Text shown:
Referring to FIG. 11, in operation 1160, the processor according to an embodiment may obtain content different from the multimedia content matched to the time point corresponding to the selected peak. The processor may obtain the time point corresponding to the selected peak, based on at least one neural network (e.g., the first neural network 151 of FIG. 1), using Equation 1 and/or Equation 2. The corresponding time point may mean a time domain matched from the first time point 451 of FIG. 4 to the second time point 452 of FIG. 4. The different content may include at least one of the pitching video, the catching video, and the batting video. The obtained content different from the multimedia content may be displayed on a display of the electronic device or a display device associated with the electronic device at the instruction of the processor or the electronic device.


According to an embodiment of the present disclosure, the processor, such as processor 110 or electronic device 101 may generate a video snippet or a highlight video based on the identified time point. For example, a video snippet or highlight video may be generated using the video signal synchronized to the audio signal based on the identified time point. In one example, the video snippet or highlight video may include video signal a predetermined time before and after the identified time point. As another example, the generated video may include content different from the multimedia content matched to the identified time point, e.g., content identified in process of FIG. 11. It is understood that the disclosure is not limited thereto.


As described above, the processor of the electronic device according to an embodiment may group a video into a video in a unit of shot or shots based on a neural network. The processor may obtain pitching video information, using a video signal included in the video based on another neural network, by receiving some of the grouped video in a unit of shot or shots. The processor may adjust the obtained pitching video information based on the other neural network, using the audio signal included in the video. The processor may provide the adjusted pitching video information to a user.

Exercise aim:
Using the text on video processing, please answer these short questions:
(a) Which three kinds of video may the different content include at least one of?
(b) What may the processor generate based on the identified time point?
(c) To whom may the processor provide the adjusted pitching video information?

Given material:
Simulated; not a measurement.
{"formula": "Li3SbS3", "space_group": "Pna2_1", "property": "refractive index and optical absorption", "method": {"name": "r²SCAN by independent particles, moved to HSE06's gap, without excitons, local fields, phonons or spin–orbit coupling", "program": "dft", "known_error": "In our tests on 54 crystals with direct gaps over 1.2 eV, it missed the refractive index measured below the gap by 3% on average, while Abbe numbers were about a quarter too high, and absorption near the edge was often only half the measured."}, "notes": ["Local fields, which are strong in a molecule or a molecular ion, would lower the index most along its bonds, and can halve the birefringence. If p, d or f levels of Sb form a band edge, spin–orbit coupling mixes them, which can brighten a weak or forbidden transition, though not one that parity forbids, and can shrink the spread between polarisations.", "The onsets share the error of HSE06's gap. In our tests on 150 semiconductors to which it gave 1 to 4 eV, HSE06 missed the measured gap by 0.3 eV on average, and was up to about 1 eV too narrow in ionic ones.", "Coordinates of k are in the reciprocal axes of the conventional cell.", "The remaining notes are on the crystal's structure and ground state.", "The gap in r²SCAN is typically 20 to 30% too narrow, by our tests."], "caution": "The crystal's structure or ground state is in some doubt; see the notes after the results.", "structure": {"cell": {"a": 8.005, "b": 6.796, "c": 10.128}, "sites": [["Li", "4a", 0.06, 0.0436, 0], ["Li", "4a", 0.0888, 0.3458, 0.4585], ["Li", "4a", 0.2431, 0.3747, 0.1588], ["Sb", "4a", 0.2368, 0.3948, 0.7751], ["S", "4a", 0.0368, 0.1384, 0.2663], ["S", "4a", 0.1607, 0.696, 0.4583], ["S", "4a", 0.178, 0.7041, 0.0818]], "relaxed_in": "r²SCAN", "starting_structure": "a calculated one from the Materials Project"}, "values": {"refractive_index_at_long_wavelengths": 2.32, "electronic_permittivity": 5.38, "refractive_index_at_589_nm": 2.47, "refractive_index_at_589_nm_by_polarisation": {"along a": 2.33, "along b": 2.49, "along c": 2.57}, "birefringence_at_long_wavelengths": 0.195, "birefringence_at_589_nm": 0.238, "abbe_number": 11, "onset_of_direct_absorption_at_1_per_μm_eV": 3.28, "onset_above_band_gap_eV": 0.15, "onset_of_direct_absorption_at_10_per_μm_eV": 3.43, "direct_absorption_at_589_nm_per_μm": 0, "efficiency_of_an_ideal_solar_cell_0.5_μm_thick_by_direct_absorption_percent": 2.3}, "ground_state": {"method": "r²SCAN", "program": "dft", "energy_above_hull_meV_per_atom": 0, "magnetic_order": "none"}, "notes_on_the_results": {"notes": ["Every transition is moved up by 0.45 eV, which makes the least direct gap 3.25 eV, as in HSE06. The band gap in HSE06 is 3.14 eV, and without phonons nothing is absorbed between the two.", "The transition across r²SCAN's least direct gap, at a point near k = (0, 0.19, 0.25), is weak: its Kane energy 2|p|²/m is 0.39 eV, as a mean over polarisations (1.2 along a, 0.00 along b and 0.00 along c). The first transition at that point whose mean Kane energy is 1 eV or more lies 0.98 eV higher.", "Some polarisation reaches 1 per μm at 3.25 eV, and at 3.33 eV all of them do, a spread of 0.08 eV. By axis, it is first reached at 3.25 eV along a, 3.33 eV along b and 3.33 eV along c.", "Up to 10 eV, the mean ε₂, smoothed, has peaks of 6.1 at 4.9 eV and 7.3 at 7.8 eV.", "Sunlight (AM1.5G) offers 1.2 mA/cm² above the band gap of 3.14 eV, of which a film 500 nm thick on a mirror, with no reflection at its front, absorbs 0.9 by direct transitions. With only the radiative loss of a perfect absorber with that gap, a film's efficiency would be 2.3%.", "The remaining notes are on the crystal's structure and ground state.", "Learned potentials relaxed some other structures of this formula and put them higher, and DFT didn't calculate them, so one may still be lower."]}, "run_times": {"this_property": ["HSE06 single point with band energies (28 atoms, 24 k-points, bands at 7 k-points): 44 s on 32 vCPUs (AMD EPYC).", "r²SCAN single point with independent-particle optics, 2 runs (28 atoms, 36 k-points): 49 s (1 k-point for the optics, 50 empty bands) and 14 min (106 empty bands) on 4 vCPUs (AMD EPYC).", "Together these used 85 vCPU-minutes."]}}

Task output:
(a) The pitching video, the catching video, and the batting video.
(b) A video snippet or a highlight video.
(c) A user.